By the time I reached manhood and embraced a military career, the significance changed yet again. The faces I remembered on the Memorial Day of my youth were of old men. By the time I was a 26-year-old infantry captain, the faces of those I memorialized were of my own generation. My view of Memorial Day became not a yellowed vision of old veterans gathering to remember, but of still youthful friends now gone.
Now, I'm an economics professor in early middle age, and my memory and view have changed again. When I consider the sacrifice of war, it is no longer the experience of loss on the battlefield, but in the forfeit of what comes after. The cost of war is not death on the battlefield but rather of the surrender of the days that come after.
On this last weekend in May, we will memorialize men and women newly gone from us. For many of us, part of the tribute will involve ritual, the playing of taps, and a reading of names. There also will be some lamentable politics. All wars yield less good than anyone expects, no matter how purposeful the original cause. When we remember the sacrifice of war, we should put in context what those who died gave up as they pursued something they hoped would be greater than themselves.
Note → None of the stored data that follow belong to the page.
Ru 0 1.557 6
Ru 2.697 1.557 6
Ru 5.394 1.557 6
Ru 8.091 1.557 6
Ru 10.788 1.557 6
Ru -1.349 3.893 6
Ru 1.348 3.893 6
Ru 4.045 3.893 6
Ru 6.742 3.893 6
Ru 9.439 3.893 6
Ru -2.697 6.229 6
Ru 0 6.229 6
Ru 2.697 6.229 6
Ru 5.394 6.229 6
Ru 8.091 6.229 6
Ru -4.046 8.564 6
Ru -1.349 8.564 6
Ru 1.348 8.564 6
Ru 4.045 8.564 6
Ru 6.742 8.564 6
Ru -5.394 10.9 6
Ru -2.697 10.9 6
Ru 0 10.9 6
Ru 2.697 10.9 6
Ru 5.394 10.9 6
Ru 1.348 0.779 8.126
Ru 4.045 0.779 8.126
Ru 6.742 0.779 8.126
Ru 9.439 0.779 8.126
Ru 12.136 0.779 8.126
Ru 0 3.114 8.126
Ru 2.697 3.114 8.126
Ru 5.394 3.114 8.126
Ru 8.091 3.114 8.126
Ru 10.788 3.114 8.126
Ru -1.349 5.45 8.126
Ru 1.348 5.45 8.126
Ru 4.045 5.45 8.126
Ru 6.742 5.45 8.126
Ru 9.439 5.45 8.126
Ru -2.697 7.786 8.126
Ru 0 7.786 8.126
Ru 2.697 7.786 8.126
Ru 5.394 7.786 8.126
Ru 8.091 7.786 8.126
Ru -4.046 10.121 8.126
Ru -1.349 10.121 8.126
Ru 1.348 10.121 8.126
Ru 4.045 10.121 8.126
Ru 6.742 10.121 8.126
Ru 8.086 1.552 10.243
Ru 10.799 1.559 10.248
Ru 5.398 6.219 10.247
Ru 8.088 6.226 10.244
Ru -1.35 8.583 10.215
Ru -5.399 10.907 10.24
Ru 2.698 10.898 10.25
Ru 5.393 10.902 10.247
Ru -0.007 1.564 10.269
Ru 2.692 1.555 10.251
Ru 5.394 1.557 10.251
Ru -1.339 3.881 10.25
Ru 1.347 3.888 10.264
Ru 4.058 3.889 10.256
Ru 6.731 3.894 10.268
Ru 9.444 3.891 10.251
Ru -2.701 6.227 10.254
Ru 0.004 6.233 10.256
Ru 2.705 6.222 10.251
Ru -4.049 8.566 10.258
Ru 1.347 8.562 10.266
Ru 4.042 8.567 10.264
Ru 6.742 8.572 10.252
Ru -2.685 10.899 10.256
Ru -0.012 10.895 10.258
Ru 4.047 0.745 12.29
Ru 6.74 0.738 12.292
Ru 1.39 0.776 12.285
Ru 9.401 0.765 12.267
Ru 2.684 3.095 12.278
Ru 8.101 3.103 12.267
Ru 10.737 3.117 12.33
Ru -1.354 5.438 12.28
Ru 1.356 5.475 12.276
Ru 4.02 5.467 12.341
Ru 9.444 5.465 12.278
Ru -2.711 7.788 12.316
Ru -0.002 7.788 12.326
Ru 2.681 7.79 12.297
Ru 5.385 7.819 12.277
Ru 8.11 7.818 12.28
Ru 1.379 10.132 12.316
Ru 4.032 10.089 12.291
Ru 6.759 10.11 12.283
Ru -4.083 10.151 12.292
Ru 12.129 0.748 12.356
Ru 0.017 3.134 12.41
Ru 5.405 3.092 12.374
Ru 6.776 5.469 12.354
Ru -1.354 10.12 12.414
C -1.418 8.649 13.963
H -2.351 7.935 14.112
H -0.518 7.907 14.135
C 10.407 3.05 14.447
H 5.736 7.589 14.441
H -1.402 5.093 14.488
C 3.876 5.623 14.477
H 7.541 7.717 14.465
N 12.078 0.62 14.58
H 3.348 2.881 14.612
N 5.443 3.098 14.625
N 6.81 5.728 14.571
H 4.164 10.531 14.647
H 0.689 0.287 14.7
H 9.959 0.359 14.705
N -0.19 3.334 14.696
H 8.905 5.865 14.74
H 9.53 2.471 14.755
H 7.506 2.614 14.753
H 0.34 5.381 14.782
H 3.822 6.666 14.816
H 1.647 9.884 14.82
H 6.433 10.509 14.78
H 6.395 1.25 14.879
H 4.252 1.373 14.851
H 10.281 4.053 14.862
H 2.968 5.148 14.858
C 6.664 7.166 14.863
H -3.814 10.184 14.869
C -0.511 4.739 15.035
C 4.211 2.439 15.106
C 4.138 11.556 15.051
C 6.502 11.559 15.106
H 1.4 2.034 15.233
C 6.554 2.295 15.172
Si 11.894 2.308 15.184
H 1.777 3.761 15.241
H 8.241 4.278 15.171
Si 5.366 4.83 15.175
C 8.072 5.344 15.24
H 0.566 11.151 15.438
C 1.019 3.02 15.483
C 1.131 10.267 15.734
H 2.757 0.007 15.782
Si -1.376 9.156 15.813
C -3.612 10.655 15.842
H 6.649 7.362 15.942
H 1.562 7.62 16.022
H -0.719 4.853 16.108
N -2.184 10.655 16.127
H 4.122 11.473 16.145
H 4.099 2.53 16.196
H 6.533 11.574 16.201
H 6.592 2.347 16.268
H 8.061 5.653 16.292
N 0.261 9.274 16.313
H -1.878 6.772 16.435
H 1.912 10.554 16.449
H -3.3 7.807 16.537
H 0.819 3.076 16.56
H -4.205 10.134 16.611
C -2.223 7.765 16.73
C 0.994 8.127 16.82
Cl 4.533 8.638 16.872
C 11.859 2.246 17.048
C 5.465 4.831 17.039
H 0.314 7.406 17.275
H 4.449 0.626 17.423
H 10.933 1.777 17.388
H 5.583 5.859 17.395
C -1.916 11.276 17.424
H -0.815 1.683 17.514
H -1.616 3.256 17.467
H 6.293 4.255 17.458
H 4.538 4.452 17.476
H 1.714 8.449 17.579
H -0.844 11.298 17.622
H -2.093 7.863 17.811
Cl 7.454 7.922 18.255
H -2.41 10.751 18.253
Mo 5.636 9.45 18.713
Cl -6.319 11.147 18.721
Cl 3.857 11.02 18.94
Cl 5.18 8.448 20.661

A slab (C18Cl5H51MoN6Ru100Si3, net moment 2 μB), relaxed in r2SCAN+rVV10 with the first 50 atoms held:
184
Lattice="13.485 0 0 -6.7425 11.6784 0 0 0 27.5" pbc="T T F"
Ru 0 1.557 6
Ru 2.697 1.557 6
Ru 5.394 1.557 6
Ru 8.091 1.557 6
Ru 10.788 1.557 6
Ru -1.349 3.893 6
Ru 1.348 3.893 6
Ru 4.045 3.893 6
Ru 6.742 3.893 6
Ru 9.439 3.893 6
Ru -2.697 6.229 6
Ru 0 6.229 6
Ru 2.697 6.229 6
Ru 5.394 6.229 6
Ru 8.091 6.229 6
Ru -4.046 8.564 6
Ru -1.349 8.564 6
Ru 1.348 8.564 6
Ru 4.045 8.564 6
Ru 6.742 8.564 6
Ru -5.394 10.9 6
Ru -2.697 10.9 6
Ru 0 10.9 6
Ru 2.697 10.9 6
Ru 5.394 10.9 6
Ru 1.348 0.779 8.126
Ru 4.045 0.779 8.126
Ru 6.742 0.779 8.126
Ru 9.439 0.779 8.126
Ru 12.136 0.779 8.126
Ru 0 3.114 8.126
Ru 2.697 3.114 8.126
Ru 5.394 3.114 8.126
Ru 8.091 3.114 8.126
Ru 10.788 3.114 8.126
Ru -1.349 5.45 8.126
Ru 1.348 5.45 8.126
Ru 4.045 5.45 8.126
Ru 6.742 5.45 8.126
Ru 9.439 5.45 8.126
Ru -2.697 7.786 8.126
Ru 0 7.786 8.126
Ru 2.697 7.786 8.126
Ru 5.394 7.786 8.126
Ru 8.091 7.786 8.126
Ru -4.046 10.121 8.126
Ru -1.349 10.121 8.126
Ru 1.348 10.121 8.126
Ru 4.045 10.121 8.126
Ru 6.742 10.121 8.126
Ru 8.086 1.551 10.242
Ru 10.799 1.558 10.247
Ru -1.339 3.88 10.249
Ru 5.399 6.218 10.248
Ru 8.088 6.226 10.245
Ru -1.35 8.583 10.214
Ru -5.4 10.907 10.241
Ru 5.393 10.902 10.246
Ru -0.007 1.563 10.269
Ru 2.692 1.555 10.25
Ru 5.394 1.558 10.25
Ru 1.347 3.888 10.261
Ru 4.058 3.89 10.257
Ru 6.73 3.894 10.268
Ru 9.445 3.891 10.252
Ru -2.701 6.226 10.254
Ru 0.004 6.234 10.256
Ru 2.706 6.223 10.252
Ru -4.049 8.566 10.258
Ru 1.347 8.563 10.267
Ru 4.041 8.566 10.265
Ru 6.742 8.572 10.253
Ru -2.685 10.899 10.256
Ru -0.012 10.894 10.258
Ru 2.697 10.897 10.25
Ru 4.045 0.748 12.292
Ru 6.74 0.735 12.288
Ru 1.39 0.775 12.285
Ru 9.401 0.764 12.267
Ru 2.685 3.093 12.277
Ru 8.103 3.104 12.267
Ru 10.74 3.12 12.33
Ru -1.352 5.438 12.279
Ru 1.356 5.475 12.276
Ru 4.02 5.464 12.342
Ru 9.444 5.466 12.28
Ru -2.711 7.786 12.315
Ru -0.002 7.789 12.327
Ru 2.679 7.792 12.3
Ru 5.387 7.817 12.28
Ru 8.111 7.82 12.279
Ru 1.379 10.132 12.316
Ru 4.029 10.089 12.29
Ru 6.759 10.112 12.283
Ru -4.083 10.151 12.293
Ru 12.127 0.748 12.358
Ru 0.019 3.131 12.404
Ru 5.403 3.092 12.373
Ru 6.778 5.468 12.355
Ru -1.354 10.119 12.415
C -1.422 8.647 13.964
H -2.356 7.932 14.109
H -0.519 7.907 14.134
C 10.429 3.092 14.448
H 5.682 7.572 14.411
H -1.329 5.1 14.508
C 3.873 5.589 14.48
H 7.486 7.744 14.453
N 12.053 0.626 14.584
N 5.486 3.089 14.623
N 6.805 5.738 14.574
H 0.656 0.244 14.729
H 9.927 0.41 14.694
H 7.571 2.709 14.673
H 3.404 2.781 14.693
N -0.159 3.311 14.683
H 4.101 10.564 14.658
H 6.538 1.286 14.81
H 9.545 2.533 14.77
H 0.421 5.346 14.775
H 8.895 5.929 14.757
H 3.799 6.626 14.831
C 6.619 7.177 14.845
H -3.777 10.183 14.826
H 6.366 10.491 14.793
H 4.379 1.314 14.894
H 10.326 4.102 14.852
H 2.975 5.093 14.857
H 1.602 10.016 14.866
C -0.439 4.721 15.039
H 1.423 1.975 15.138
C 6.65 2.333 15.118
C 6.456 11.538 15.121
C 4.094 11.592 15.052
Si 11.904 2.32 15.181
C 4.302 2.377 15.152
H 1.819 3.693 15.221
H 8.27 4.339 15.23
Si 5.374 4.817 15.176
C 8.072 5.401 15.264
C 1.055 2.951 15.442
H 0.522 11.202 15.634
H 1.57 7.65 15.837
Si -1.378 9.129 15.823
C 1.105 10.301 15.825
C -3.611 10.637 15.814
H -3.972 11.672 15.755
H 6.584 7.386 15.92
H -0.626 4.832 16.117
H 4.068 11.522 16.147
H 6.727 2.367 16.213
H 4.236 2.464 16.245
N -2.195 10.616 16.156
H 6.473 11.551 16.216
H 8.041 5.74 16.306
N 0.257 9.247 16.324
H -1.896 6.729 16.38
H 0.87 2.96 16.523
H -4.238 10.109 16.549
H 1.898 10.527 16.549
H -3.297 7.782 16.567
C -2.215 7.717 16.72
C 1.015 8.065 16.696
Cl 4.536 8.692 16.885
C 11.863 2.27 17.045
C 5.472 4.825 17.041
H 0.354 7.292 17.09
H 10.912 1.851 17.381
H 5.632 5.849 17.391
H 4.421 0.557 17.491
H -0.844 1.671 17.522
H -1.565 3.28 17.459
H 6.275 4.217 17.463
H 4.53 4.487 17.479
H 1.747 8.317 17.468
C -1.979 11.195 17.482
H -0.919 11.177 17.737
H -2.046 7.778 17.798
Cl 7.475 7.937 18.21
H -2.536 10.665 18.267
Mo 5.681 9.481 18.713
Cl -6.25 11.158 18.718
Cl 3.93 11.073 18.979
Cl 5.247 8.465 20.658

A slab (C18H51N6Ru100Si3), relaxed in r2SCAN+rVV10 with the first 50 atoms held:
178
Lattice="13.485 0 0 -6.7425 11.6784 0 0 0 25" pbc="T T F"
Ru 0 1.557 6
Ru 2.697 1.557 6
Ru 5.394 1.557 6
Ru 8.091 1.557 6
Ru 10.788 1.557 6
Ru -1.349 3.893 6
Ru 1.348 3.893 6
Ru 4.045 3.893 6
Ru 6.742 3.893 6
Ru 9.439 3.893 6
Ru -2.697 6.229 6
Ru 0 6.229 6
Ru 2.697 6.229 6
Ru 5.394 6.229 6
Ru 8.091 6.229 6
Ru -4.046 8.564 6
Ru -1.349 8.564 6
Ru 1.348 8.564 6
Ru 4.045 8.564 6
Ru 6.742 8.564 6
Ru -5.394 10.9 6
Ru -2.697 10.9 6
Ru 0 10.9 6
Ru 2.697 10.9 6
Ru 5.394 10.9 6
Ru 1.348 0.779 8.126
Ru 4.045 0.779 8.126
Ru 6.742 0.779 8.126
Ru 9.439 0.779 8.126
Ru 12.136 0.779 8.126
Ru 0 3.114 8.126
Ru 2.697 3.114 8.126
Ru 5.394 3.114 8.126
Ru 8.091 3.114 8.126
Ru 10.788 3.114 8.126
Ru -1.349 5.45 8.126
Ru 1.348 5.45 8.126
Ru 4.045 5.45 8.126
Ru 6.742 5.45 8.126
Ru 9.439 5.45 8.126
Ru -2.697 7.786 8.126
Ru 0 7.786 8.126
Ru 2.697 7.786 8.126
Ru 5.394 7.786 8.126
Ru 8.091 7.786 8.126
Ru -4.046 10.121 8.126
Ru -1.349 10.121 8.126
Ru 1.348 10.121 8.126
Ru 4.045 10.121 8.126
Ru 6.742 10.121 8.126
Ru 8.089 1.55 10.241
Ru 2.698 1.56 10.244
Ru 6.716 3.896 10.247
Ru 9.457 3.888 10.241
Ru 0.002 6.231 10.249
Ru 5.38 6.234 10.214
Ru -4.028 8.554 10.221
Ru -5.391 10.904 10.24
Ru 5.394 10.901 10.249
Ru -0.005 1.563 10.269
Ru 5.391 1.564 10.259
Ru 10.803 1.557 10.254
Ru -1.34 3.885 10.258
Ru 1.347 3.89 10.261
Ru 4.053 3.89 10.27
Ru -2.686 6.238 10.272
Ru 2.694 6.225 10.258
Ru 8.081 6.235 10.255
Ru -1.354 8.561 10.255
Ru 1.347 8.563 10.25
Ru 4.043 8.564 10.256
Ru 6.739 8.558 10.251
Ru -2.692 10.905 10.259
Ru 0.004 10.901 10.258
Ru 2.695 10.896 10.254
Ru 6.76 0.747 12.294
Ru 9.423 0.745 12.275
Ru 1.398 0.78 12.28
Ru 4.026 0.778 12.292
Ru 2.702 3.116 12.293
Ru 8.081 3.141 12.255
Ru 10.765 3.088 12.336
Ru 6.769 5.436 12.317
Ru 9.426 5.447 12.285
Ru -1.348 5.487 12.298
Ru 1.383 5.476 12.287
Ru 4.035 5.47 12.295
Ru 0.002 7.787 12.31
Ru 2.694 7.785 12.303
Ru 5.389 7.783 12.289
Ru 8.092 7.804 12.32
Ru -4.037 10.127 12.318
Ru -1.315 10.146 12.308
Ru 1.359 10.117 12.304
Ru 4.04 10.08 12.293
Ru 6.722 10.094 12.266
Ru 12.149 0.725 12.371
Ru 0.021 3.134 12.386
Ru 5.383 3.094 12.417
Ru -2.705 7.798 12.406
C 7.8 4.679 14.043
C -3.973 8.529 14.002
H 8.129 3.591 14.138
H 8.454 8.059 14.164
H -4.176 9.671 14.159
H 8.674 5.246 14.427
C 10.499 2.847 14.455
H -1.443 4.982 14.454
H 0.939 0.434 14.592
N 12.295 0.544 14.635
H 4.47 5.986 14.612
H -1.109 10.379 14.616
H 9.693 2.134 14.674
N -0.118 3.322 14.669
H 0.278 5.394 14.719
H 6.844 10.563 14.73
H 5.81 0.964 14.764
H 7.351 1.82 14.81
N 5.604 3.052 14.763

A young soldier killed in battle has given up about 20,000 days of life. This is 20,000 sunrises and sunsets and 60,000 meals with friends and families. Those who died did not live to earn the roughly $1.2 million an average American would earn over a lifetime. Most will have given up holding their newborn children, watching those children's first steps and seeing them off to school. They also will have missed the tough times that add sweetness to the happy moments.
The ripples of sorrow are long for families, and the loss of youthful vigor damaging to our economy in its broadest sense. Indiana lost some 12,000 men in World War II. The grandchildren they did not have would be enough to fill the entire student bodies of Ball State, Indiana and Purdue universities.
On this Memorial Day, it is well to remember those who died. But it also might be useful to savor those things they traded for our futures.